» WHAT YOU HAVE TO DO
Check each statement against the podcast transcript and reply yes or no, quoting the deciding words exactly: 1. Chelsey Nord has a background in industrial organizational psychology. 2. Ryan Barnett describes Chelsey as one of the company's longest-serving members. 3. Chelsey Nord says she has had a consulting company of her own.

» SOURCE TEXT
Here’s what we’re diving into in this episode:

  • What is culture and why it matters?
  • Strategies in Customer Relationships
  • Culture & IT Services Companies
  • Changing Culture within your organization
  • Organizational culture has a significant impact on employee success, retention, and performance.
  • Digging into growth potential and where an IT Services company could be as it relates to employee growth.
  • What it means to have the right processes and people in place in your tech company.



Mike Harvath  00:04

Hello, and welcome to this week’s shooting Moon podcast broadcasting live in direct from revenue rockin world headquarters in Bloomington, Minnesota. As you know, revenue rocket is world’s premier growth strategy and m&a advisor for IT services companies. I’m thrilled today to have my partner Ryan Barnett. And Chelsea Nord who runs our strategy practice here at revenue rocket. Join us to talk about culture. Welcome, guys.


Chelsey Nord  00:38

Thanks for having me. I’m really passionate about leadership and culture. So this is a topic that I’m excited to kind of dip my toe and get introduced to the podcast.


Ryan Barnett  00:50

And we are equally welcome, very happy to have you here at Chelsey. And in a little bit of this is, we’d love to learn a little bit more about you, Chelsey, and what you’re coming from and your background. So Chelsey is one of our newer additions to revenue rocket, and we can’t be more pleased to have her at the company. And the impact that she’s had already has been just exponential to our clients to our work and to what we do. And we’re a much much better firm because of her efforts. And I’d love to know, tell us, where did you come from? What were you go to school? What you look, what did you do? What, what made you get into what you’re doing today?


Chelsey Nord  01:30

Yeah, thank you for the high praises Ryan. I have a background in industrial organizational psychology, which is, which is a practice area of kind of bought how people behave and how they make decisions in the workplace. And it’s, it’s an interesting kind of background, it’s kind of half statistics and measurement of employee behavior. And then the other half of it is kind of more your standard, kind of OD management kind of MBA type classes. So that’s my background, I’ve got kind of a diverse set of roles that I held previous to joining revenue rocket, and kind of both internal and external management consulting type of roles, as well as having my own kind of independent consulting company. So I’d say specialize in, you know, employee survey and assessment development in the world of culture, employee engagement. And then on the other side of it having some kind of multidisciplinary experience in management, general management consulting. So that’s a little bit about me.

» DATA PROVIDED
Within ML-r2SCAN+rVV10, Bi2Se3O10(110) covered by BaHI(001) (remark: this method failed a lab check) is found to have a work of separation of 0.20 J/m².
Si(111) covered by CaCd2P2(10-11) was studied in ML-r2SCAN+rVV10 (remark: this method failed a lab check), where its work of separation equals 1.47 J/m².
Within ML-r2SCAN+rVV10, WSi2(101) covered by Y3Ge4(001), fit 4 (remark: this method failed a lab check) is found to have a work of separation of 2.33 J/m².
Within ML-r2SCAN+rVV10, Cs2PtCl6(110) covered by β-W(110) (remark: this method failed a lab check) is found to have a work of separation of 1.54 J/m².
Within ML-r2SCAN+rVV10, BaSnF6(01-12) covered by AlInAs2(100) [zincblende (110)] (remark: this method failed a lab check) is found to have a work of separation of 0.77 J/m².
Within ML-r2SCAN+rVV10, P4/nmm PrOBr(001) on Fd-3m SrPd2(111) (remark: this method failed a lab check) is found to have a work of separation of 0.57 J/m².
Within ML-r2SCAN+rVV10, GaSb(110) covered by Y2SiO5(20-1) (remark: this method failed a lab check) is found to have a work of separation of 0.62 J/m².
Within ML-r2SCAN+rVV10, CsN3(100) covered by MgO(100) (remark: this method failed a lab check) is found to have a work of separation of 0.37 J/m².
Within ML-r2SCAN+rVV10, Fm-3m HoTe(100) on P63/mmc Zr3Al3C5(0001) (remark: this method failed a lab check) is found to have a work of separation of 1.48 J/m².
LaTe(100) covered by cubic SrZrO3(100) was studied in ML-r2SCAN+rVV10 (remark: this method failed a lab check), where its work of separation equals 1.25 J/m².
Within ML-r2SCAN+rVV10, I4/mmm In(101) on I-42d CaGeN2(001) (remark: this method failed a lab check) is found to have a work of separation of 1.60 J/m².
Within ML-r2SCAN+rVV10, YIr2(110) covered by BaMg2Bi2(0001) (remark: this method failed a lab check) is found to have a work of separation of 2.44 J/m².
Within ML-r2SCAN+rVV10, NdPt2(111) covered by TiAl3(001) (remark: this method failed a lab check) is found to have a work of separation of 3.56 J/m².
Within ML-r2SCAN+rVV10, Fm-3m Al(111) on Pm-3m BaSnO3(110), fit 2 (remark: this method failed a lab check) is found to have a work of separation of 2.02 J/m².
HgSe(110) [F-43m] covered by SrS(100) was studied in ML-r2SCAN+rVV10 (remark: this method failed a lab check), where its work of separation equals 0.44 J/m².
CdTe(110) covered by CsF(110) was studied in ML-r2SCAN+rVV10 (remark: this method failed a lab check), where its work of separation equals 0.38 J/m².
Within ML-r2SCAN+rVV10, Pm-3m HoRh(110) on Pm-3m LiTl(100) (remark: this method failed a lab check) is found to have a work of separation of 1.92 J/m².
Bi2O2Te(103) covered by La2O2S(0001) was studied in ML-r2SCAN+rVV10 (remark: this method failed a lab check), where its work of separation equals 0.76 J/m².
LaOBr(001) covered by BAs(110) was studied in ML-r2SCAN+rVV10 (remark: this method failed a lab check), where its work of separation equals 0.17 J/m².
AlAs(110) covered by Ti8C5(01-15) was studied in ML-r2SCAN+rVV10 (remark: this method failed a lab check), where its work of separation equals 2.07 J/m².
I41/amd Mg2NF(001) on F-43m ZnSe(110) was studied in ML-r2SCAN+rVV10 (remark: this method failed a lab check), where its work of separation equals 0.55 J/m².
Within ML-r2SCAN+rVV10, Fm-3m Al(110) on Pm-3m SrTl(100) (remark: this method failed a lab check) is found to have a work of separation of 1.60 J/m².
Within ML-r2SCAN+rVV10, BaO2H2(10-1) covered by Na(111) (remark: this method failed a lab check) is found to have a work of separation of 0.43 J/m².
Ca3PN(110) covered by TiAl(101) was studied in ML-r2SCAN+rVV10 (remark: this method failed a lab check), where its work of separation equals 1.06 J/m².
Within ML-r2SCAN+rVV10, V3B4(001) covered by Hf2S(0001) (remark: this method failed a lab check) is found to have a work of separation of 4.46 J/m².
Within ML-r2SCAN+rVV10, Ir(111) covered by BaSe(100) (remark: this method failed a lab check) is found to have a work of separation of 1.41 J/m².
P63/mmc V2GaC(0001) on P212121 BaSiO3(001) was studied in ML-r2SCAN+rVV10 (remark: this method failed a lab check), where its work of separation equals 0.99 J/m².
Within ML-r2SCAN+rVV10, Mg4Ta2O9(0001) covered by SnS(100) (remark: this method failed a lab check) is found to have a work of separation of 0.55 J/m².
Within ML-r2SCAN+rVV10, Fm-3m NdN(100) on Pnma SrHfO3(010) (remark: this method failed a lab check) is found to have a work of separation of 2.17 J/m².
Within ML-r2SCAN+rVV10, KNbO3(010) covered by Nb2B3(010) (remark: this method failed a lab check) is found to have a work of separation of 1.98 J/m².
Within ML-r2SCAN+rVV10, TaSi2(10-10) covered by NaBr(100) (remark: this method failed a lab check) is found to have a work of separation of 0.75 J/m².
Within ML-r2SCAN+rVV10, I4/mcm CsN3(112) on Fm-3m BaS(100) (remark: this method failed a lab check) is found to have a work of separation of 0.40 J/m².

» SOLUTION TO THIS PROBLEM
1. Yes: "I have a background in industrial organizational psychology"
2. No: "Chelsey is one of our newer additions to revenue rocket"
3. Yes: "having my own kind of independent consulting company"